Andre Villas-Boas must be taking a long, deep breath of North London air as the harsh light of the press rears its ugly head from his path and turns towards another, perhaps more important issue at Tottenham and that is the future of Gareth Bale.
As Barcelona and Real Madrid come sniffing around the Welshman like a pack of hungry wolves ready to pounce on their prey, it is crucial that Spurs remain stalwart as they did with such longevity in the Luka Modric saga. For if the 23 year old follows in the footsteps of his former Spurs team mate, the lasting effects that it could have for Villas-Boas’ side might be irreversible.

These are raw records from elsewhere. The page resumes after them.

1. Hf4SiN2H (space group No. 63): r²SCAN formation energy from the elements -1.23 eV per atom
2. milotaite (PdSbSe): r2SCAN+rVV10 formation energy from the elements -0.45 eV per atom
3. LiGeSbSe3 (space group No. 14): r2SCAN+rVV10 formation energy from the elements -0.53 eV per atom
4. Zn2Si2AsP3 (space group No. 5), V(Zn)^{0} center, Zn-rich: r²SCAN energy of formation 3.30 eV
5. Ba3P4 (space group No. 43): r²SCAN crystallographic density Dx 4.18 g cm⁻³, formation energy ΔEcp relative to the most competing phases -34 meV/atom, cohesive energy of the solid 3.98 eV per atom
6. BiZr2NbO8 (space group No. 2): r2SCAN+rVV10 magnetization M 0.00 μB per atom
7. Al15Ge16SbO48 (space group No. 149): r²SCAN volume 11.9 Å³/atom
8. Mg2BN2Cl (space group No. 15): r²SCAN magnetization M 0.00 μB per atom
9. Hf2TlC (space group No. 194), face: (0 0 1), rich: Tl: r²SCAN surface energy of the most stable (001) termination in the Tl-rich limit 1.06 J/m^2, Φ of the (001) surface (lowest-energy termination, Tl-rich limit) 4.33 eV
10. Co4Ga3Ge (space group R3), (21-31) surface: RPBE adsorption energy of atomic carbon at the GGA-RPBE level 1.79 eV, energy of adsorption of CH3 (GGA-RPBE) 0.67 eV, E_ads(C) − E_ads(CH3) (RPBE) 1.12 eV
11. Y3Ti5N8 (space group No. 166): r²SCAN bulk elastic modulus 236 GPa
12. PbCuO2 (space group No. 74): r²SCAN crystallographic density Dx 8.86 g cm⁻³, formation energy ΔEcp relative to the most competing phases 37 meV/atom, cohesive energy of the solid 4.05 eV per atom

Calculated properties

Calculations on K6F4BrCl in C2/m, no. 12 with HSE06 (remark: doubtful: it includes the strain energy of another functional's geometry) yield a K3F2Br–K3F2Cl mixing energy (Immm endmembers as reference) of 1.574 meV atom⁻¹.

O grain-boundary diffusion in the (11-21)[1-100] symmetric tilt GB of HCP Ru / DFT (r2SCAN) (remark: this method missed its lab check) / barrier to interstitial diffusion of O along [1-100]: 0.97 eV / barrier to interstitial diffusion of O along [11-2-6]: 0.97 eV
diffusion of O atoms along the Σ5 (310) symmetric tilt grain boundary ([001] tilt axis) in bcc Mo / DFT (PBEsol) (remark: the same calculation in r2SCAN missed its lab check) / barrier to interstitial diffusion of O along [001]: 0.87 eV / barrier to interstitial diffusion of O along [1-30]: 0.88 eV
grain boundary diffusion of O along the Σ5 (210)[001] symmetric tilt grain boundary in fcc Rh / DFT (PBEsol) (remark: the same calculation in r2SCAN missed its lab check) / barrier to interstitial diffusion of O along [001]: 0.89 eV / barrier to interstitial diffusion of O along [1-20]: 1.14 eV
O diffusion along the symmetrical [1-10] tilt boundary (Σ = 3, (112) boundary plane) in face-centred cubic Al / DFT (r2SCAN) (remark: this method missed its lab check) / barrier to interstitial diffusion of O along [1-10]: 0.54 eV / barrier to interstitial diffusion of O along [11-1]: 1.12 eV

Q: What does LAK on r²SCAN geometries give for an In atom (bonded to 5 O; 2.66 Å from the defect) at interstitial H (charge +1; as a hydroxyl; nearest metals Zn at 2.5 Å, Zn at 2.5 Å, In at 2.7 Å, Ga at 3.0 Å and Ga at 3.0 Å) in a-InGaZnO₄ (cooling rate 270 K/ps) (remark: such values missed their lab check, which had only other elements; a learned potential made the glass)?
A: The indium-115 quadrupolar coupling C_Q is 187 MHz.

compound; theory; remark; reaction threshold energy from thermochemistry at 0 K [eV]
gas-phase electron-impact dissociative ionization e + FeF(CO)2 → Fe(CO)2⁺ + F + 2e; PBE0-D3(BJ)//ωB97X-D3(BJ); "not checked against measurements; a ground state's spin is unsure"; 11.42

crystal & system & method & remark & density of states within about 0.2 eV of the Fermi level [states/eV per atom] & spin polarisation near the Fermi level [%] & largest spin moment on one atom [μB] & energy relative to the unstrained cell [meV/atom] & mean in-plane stress, positive in tension [GPa] \\
\hline
cubic double perovskite ReCrSr2O6 & (001) plane strained biaxially by -0.5% & PBE & doubtful & 0.252 & -99.92 & 2.318 & 0.706 & -1.629 \\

Firstly, to lose Gareth Bale to one of the two Spanish giants will be essentially handing your greatest weapon over to a club that you are hoping to emulate. Daniel Levy wants his club in the Champions League again; there is no doubt about that. To see the Welsh prodigy work his way round defenders that are bearing the Spurs crest would be a bitter pill to swallow for fans. In order to become the best, you must hold on to your stars. This makes Spurs qualifying for the Champions League next season all the more important. Will a player the calibre of Gareth Bale want another season in the painfully dull Europa League when he could be guaranteed success at a club that is ready made for trophies?
A brief glance across London sees Spurs’ bitter rivals Arsenal, without a trophy in years and a relatively new team only beginning to connect efficiently. Over recent seasons, the Gunners have had a habit of letting their best players leave the club. Cesc Fabregas, Samir Nasri and Robin Van Persie have all searched for pastures new as the Emirates trophy cabinet remains firmly empty. Tottenham must be very careful that they do not follow in the footsteps of their foes. Luka Modric dazzled at White Hart Lane but left for Spain when Champions League football and trophy opportunities presented themselves. Now, with Gareth Bale teetering on the edge, Levy & co must remain strong willed and realise that the winger is an essential part of the future of the club. Besides, the replacements purchased through Luka Modric’s exodus hardly took the breath away. Clint Dempsey and Moussa Dembele are good players but are nowhere near the skill levels of the departed Croatian. Is this what will happen if Bale flies from the nest? £40 million on 5 or 6 very adequate players will not satisfy fans at The Lane.
So, how do Tottenham keep their star man from packing his bags and heading to sunny Spain? Well, as previously mentioned, Champions League qualification is imperative. Not only will this give Bale the European platform that he desires but will also attract a host of top footballers who are desperate to make a name for themselves in the biggest club competition on the continent.
Levy is no stranger to remaining stubborn; he held Luka Modric’s departure off for an entire season. This attitude must be taken with Bale, after all, he is contracted to Tottenham having only signed a new deal in June of this year. This stance would first of all, deter the Spanish giants from making insultingly undervalued bids and secondly would let Bale know how much he means to the club.
While the January window creeps closer and closer, Tottenham will know that all eyes will be on their prized asset, especially those of Jose Mourinho, who is ready to make footballing mouth’s water with a Bale-Ronaldo partnership at the Bernabeu. If a genuine offer isn’t made this January, expect a nervous roller-coaster of a summer for Spurs fans as they find out the future of their star man. As long as Levy sees sense and doesn’t get hypnotised by the immediate financial benefit of selling Gareth Bale, the Welshman will hopefully be lighting up the Premier League for many years to come.